Date_Range <- seq(as.Date("2017-01-01"), as.Date("2017-01-30"), by = 1),
Sessions <- ceiling(rnorm(90, mean = 3000, sd = 300))

I now want to build a data frame with these. For each of the 30 dates within Date_Range, I would like there to exist one of each of the distinct combinations of fruit, veg and pets.

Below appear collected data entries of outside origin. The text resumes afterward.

Computed values

| crystal | space group | system | functional | remark | substitution energy E_sub [eV] |
|---|---|---|---|---|---|
| LiCaUF8 (lithium calcium uranium fluoride) | I-4, No. 82 | Ti atom occupying a U lattice site (Ti(U)), substituted fraction x = 1/4 | DFT-PBEsol | doubtful | 2.42 |
| Zn3V2O8 | Cmce | Ti substituting for Zn (site 2 of 2), 1 in 6 | mBEEF | doubtful: it includes the strain energy of another functional's geometry | -3.08 |
| Zr2TiS3Se3 | - | Sn substituting for Zr (next to 3 S and 3 Se) in a sheet, 1 in 6 | r²SCAN+rVV10 | - | 4.04 |
| AgCu7 intermetallic | Fmmm, No. 69 | Li atom occupying an Ag lattice site (Li(Ag)), substituted fraction x = 1/4 | DFT (LDA) | doubtful: it includes the strain energy of another functional's geometry | -0.53 |
| TiNb3Mo4 intermetallic | Pmmm, No. 47 | Ta atom occupying a Nb lattice site (Ta(Nb)) (site 1 of 2), substituted fraction x = 1/12 | PET-OMat-S (machine-learned potential) | - | -0.16 |
| CsRb2Ag3Bi2 intermetallic | R-3m, No. 166 | Pt atom occupying an Ag lattice site (Pt(Ag)), substituted fraction x = 1/12 | optB86b-vdW | doubtful: it includes the strain energy of another functional's geometry | 0.55 |
| orthorhombic silver aluminate | - | Ru atom occupying an Ag lattice site (Ru(Ag)), substituted fraction x = 1/8 | GAM | doubtful: it includes the strain energy of another functional's geometry | 2.72 |
| W3MoS5Te3 | P1, No. 1 | P atom occupying a S lattice site (P(S)) (site 4 of 5), substituted fraction x = 1/10 | DFT (LDA) | doubtful: it includes the strain energy of another functional's geometry | 1.77 |
| 6R-tantalum disulfide | - | Ce atom occupying a Ta lattice site (Ce(Ta)) (site 2 of 2), substituted fraction x = 1/8 | LDA+SOC | doubtful: it includes the strain energy of another functional's geometry | 0.76 |
| TiFe3C | Pm-3m | W substituting for Ti, 1 in 8 | rMS-RPBEl | doubtful: it includes the strain energy of another functional's geometry | 1.75 |
| Cu3Au-type MnPt3 | - | Li atom occupying a Mn lattice site (Li(Mn)), substituted fraction x = 1/8 | DFT-r2SCAN | - | 0.45 |
| Al2C | P63/mmc | Hg substituting for Al, 1 in 36 | r²SCAN+SOC | - | 2.20 |
| Sr2TaNb4O9 (strontium tantalum niobium oxide) | P4/mmm, No. 123 | C atom occupying an O lattice site (C(O)) (next to 2 Ta), substituted fraction x = 1/18 | DFT-r2SCAN | - | 5.29 |
| Ag3SiTe4 | I-42m, No. 121 | Ga atom occupying a Si lattice site (Ga(Si)), substituted fraction x = 1/5 | vdW-DF2 | doubtful: it includes the strain energy of another functional's geometry | -0.54 |
| Mg6TiO8 (magnesium titanium oxide) | Fm-3m, No. 225 | Na atom occupying a Mg lattice site (Na(Mg)), substituted fraction x = 1/24 | r²SCAN+rVV10 | - | 4.68 |
| CaTiSb2 | R-3m | Nb substituting for Ti, 1 in 7 | DFT-PBEsol | - | 0.99 |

How can I build by my in such a way?

Doug Fir
  • 19,971
  • 47
  • 169
  • 299
  • Can you provide an expected output example? – Icaro Bombonato Feb 15 '17 at 00:54
  • What is the point of the `Sessions` vector? You don't mention it at all. – Gregor Thomas Feb 15 '17 at 00:55
  • @Gregor just a metric to show alongiside each of these factor vars. The actual use case is website data and the actual vectors are landing page, device category (mobile, desktop, tablet) and channel (Google, Facebook, etc). – Doug Fir Feb 15 '17 at 00:55
  • Trying to understand... with 3 each fruits, vegs, and pets, there are 3*3*3 = 27 distinct combinations. You have 30 dates. So each combination for each date will have 27 * 30 = 810 total rows. And then you have 90 `Session` values that you want "alongside"? Just, like, randomly tacked on and repeated a bunch (maybe 810 / 90 = 9 times)? – Gregor Thomas Feb 15 '17 at 00:58
  • Ah of course @Gregor, I think you might have nailed something I over looked. So if I just change sessions to be 810 that might do it. Let me check – Doug Fir Feb 15 '17 at 00:59
  • 5
    See the expand.grid function: `expand.grid(Date_Range, fruit, veg, pets)` – Dave2e Feb 15 '17 at 00:59
  • I would suggest deleting `Sessions` from your question as it seems like an afterthought. It was the weird thing that kept me from immediately closing as a dupe. – Gregor Thomas Feb 15 '17 at 01:00
  • 2
    @Dave2e you'll want `Date_Range` in there as well. – Gregor Thomas Feb 15 '17 at 01:00
  • @Dave2e what a great useful function, thanks for sharing! I looked at the documentation hoping there'd be a arg to automatically call each variable the name of the vector instead of default "Var1", "Var2" etc but I guess not. Nevertheless this is very helpful, so thanks – Doug Fir Feb 15 '17 at 01:06
  • @DougFir, yes, that would be a nice feature. [The same methods in this question](http://stackoverflow.com/q/16951080/903061) on automatically naming lists could be used for `expand.grid`. – Gregor Thomas Feb 15 '17 at 01:13

1 Answers1

2

I think I got the 27 combinations. I've ignored the Sessions

d = t(combn(c(fruit,pets,veg),3))
x = rep(0, nrow(d))
for (i in 1:nrow(d)){
    if ( any(d[i,] %in% fruit) & any(d[i,] %in% pets) & any(d[i,] %in% veg) ){
    x[i] = 1
    }
}
d = d[x == 1,]

n = nrow(d) * length(Date_Range)
DATE = rep(Date_Range,nrow(d))

D = d[rep(seq_len(nrow(d)), each=NROW(Date_Range)),]
OUTPUT = cbind(D,DATE)
head(OUTPUT)
#                              DATE   
#[1,] "pears" "cats" "carrots" "17167"
#[2,] "pears" "cats" "carrots" "17168"
#[3,] "pears" "cats" "carrots" "17169"
#[4,] "pears" "cats" "carrots" "17170"
#[5,] "pears" "cats" "carrots" "17171"
#[6,] "pears" "cats" "carrots" "17172"
d.b
  • 32,245
  • 6
  • 36
  • 77